I'm so glad I read Lonely Werewolf Girl before Odd Thomas. LWG sustains me now. When I encounter a badly-written book, at least I know there are great ones out there, that are what perfect reading and perfect books are all about. It's been a few weeks now since I read it, and I keep coming back to it in my mind, replaying my favourite parts, thinking about the characters. LWG is quickly moving from my list of favourite books this year, to the list of the best books I've ever read. I think some friends and family members might find this one under the Christmas tree this year...I also love The Woman in Black, and find after letting it sit for 6 weeks in my mind, that it is still so creepy that I won't let myself think about the book for too long in case I start getting scared again. Now that is a ghost story.
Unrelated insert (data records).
First-principles data

HfO2 with the tetragonal P42/nmc structure, clamped to the polar phase's (011) plane at -1% biaxial strain, in its own lowest orientation by r²SCAN+rVV10 (remark: the tetragonal cell is distorted, and is tetragonal only on average) → mean Bader charge of Hf 2.74 e, mean Bader charge of O -1.37 e
Hf0.5Zr0.5O2 in the monoclinic P21/c phase, clamped to the polar phase's (011) plane at +2% biaxial strain, in its own lowest orientation, one quasi-random Hf16Zr16O64 cell by r²SCAN+rVV10 → mean Bader charge of Hf 2.72 e, mean Bader charge of Zr 2.68 e, mean Bader charge of O -1.35 e
antipolar o-HfO2 (Pbca) with uncompensated V_O on 3.12% of O sites, clamped to the polar phase's (001) plane at 0% biaxial strain, in its own lowest orientation, Hf32O62 cell by r²SCAN+rVV10 → mean Bader charge of Hf 2.65 e, mean Bader charge of O -1.37 e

DFT results

formula; system; theory; remark; result
α-cristobalite SiO2(101) slab with single (Q3) silanols at a coverage of 4.9 nm⁻²; "N atom (in C6H20GeHfN3O3; bonded to 2 C and Hf; one of 3 alike) of the adsorbed product of the step Ge-O-H* + Hf(NMe2)4 → Ge-O-Hf(NMe2)3* + HNMe2 (earlier: GeCl4 binds at O-H and loses Cl as HCl, then H2O replaces the grafted group's Cl with OH, releasing HCl (three times)), at a coverage of 0.61/nm²"; PBEsol ΔSCF on r2SCAN+rVV10 geometries; "not checked against measurements; the product may have lower forms"; N 1s ΔBE (ref.: N bound to 2 C and 1 Hf in gaseous Hf[N(CH3)2]4) -0.05 eV
β-Si3N4(0001) with 6.0 NH2 and 6.0 NH per nm²; "N atom (in C6H18HfN3; bonded to 2 H and Hf; accepting an H bond from N) of the adsorbed product of the step N-Hf(NEtMe)3* + NH3 → N-Hf(NH2)(NEtMe)2* + HNEtMe (earlier: Hf(NEtMe)4 binds at N-H and loses NEtMe as HNEtMe), coverage 0.67 per nm²"; HSE06 ΔSCF on r2SCAN+rVV10 geometries; "not checked against measurements; the product may have lower forms"; ΔBE(N 1s) vs. gas-phase NH3 (reference N bonded to 3 H) -4.28 eV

When gaseous ZrCl3(OSiH3) (name: trichloro(siloxo)zirconium) is calculated with binary-encounter-Bethe (BEB) theory on Hartree-Fock orbitals with an ωB97M-V threshold (remark: not checked against measurements; Hartree-Fock's electronic state may differ from DFT's), the 100 eV total electron ionisation (EI) cross-section is 16.8 Å², the 200 eV total electron ionisation (EI) cross-section is 13.3 Å², the 500 eV total electron ionisation (EI) cross-section is 7.75 Å² and the 1000 eV total electron ionisation (EI) cross-section is 4.69 Å².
crystal  symmetry  theory  remark  formation enthalpy [eV atom⁻¹]
triclinic ZrTiS6  P-1  BEEF-vdW  doubtful: it includes the strain energy of another functional's geometry  -1.15
monoclinic La3Cu2Sn4  C2/m  PBEsol  -  -0.66
rhombohedral Pd3Ni2AgIn2  R3m  r²SCAN+rVV10  doubtful: it includes the strain energy of another functional's geometry  -0.20
trigonal MoSn2S6  P-31m  vdW-DF  -  -0.64
SnWO5  C2  HSE06  doubtful: it includes the strain energy of another functional's geometry  -1.83
orthorhombic Sr3PtAl2InSb2  Amm2  PET-OMAD-S (machine-learned potential)  -  -0.74
tetragonal TaRu5Si4  P4/mmm  r²SCAN+SOC  doubtful: it includes the strain energy of another functional's geometry  -0.62
trigonal VSn3S4Te4  P3m1  rVV10  -  -0.27
Mg2CdGeO4  Cm  r2SCAN  doubtful: it includes the strain energy of another functional's geometry  -1.78
orthorhombic Fe3Co3Pt2  Pmm2  r2SCAN  -  -0.13
cubic CaPbY4O8  F-43m  LDA  -  -3.42
hexagonal RbIn2TlSe4  P-6m2  rMS-RPBEl  -  -0.60
orthorhombic Mg2MnSe3  Imm2  PET-OMat-S (machine-learned potential)  -  -0.97
monoclinic PtGe2O4  P2_1/c  optB88-vdW  doubtful: it includes the strain energy of another functional's geometry  -1.08
trigonal Mg3Pb3Se5Te  P3m1  PBEsol  -  -0.68
rhombohedral In4C3  R-3m  SOGGA  -  1.00
orthorhombic NbWRe2Te8  Pmm2  MS0  doubtful: it includes the strain energy of another functional's geometry  -0.07
orthorhombic Hf3TaSiGe  Aem2  HSE06  doubtful: it includes the strain energy of another functional's geometry  -0.72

Odd Thomas finishes that section of the 888 challenge for me; I've completed two sections now, and have two more sections I hope to complete in November. So I'm not going to complete the whole challenge, but I have read 44/64 books so far in the challenge, which is a very good achievement for me. I've also now read 11/4 books in the RIP3 challenge! With Tamsin now, and Northanger Abbey or Thirteenth Letter, I haven't quite decided what to end the challenge on, I will have read 13 books for the challenge, which is a very appropriate number to end the challenge on Hallowe'en with!! (Carl, do I get any bonus points for this?)

PS note to Koontz fans: Please don't write and tell me I will go to Book Hell for dismissing your all-time favourite horror writer. I already feel badly enough that I didn't see what was so great in the book, when everyone, and I mean everyone, has only had good things to say about it. I'm back in that group of one again!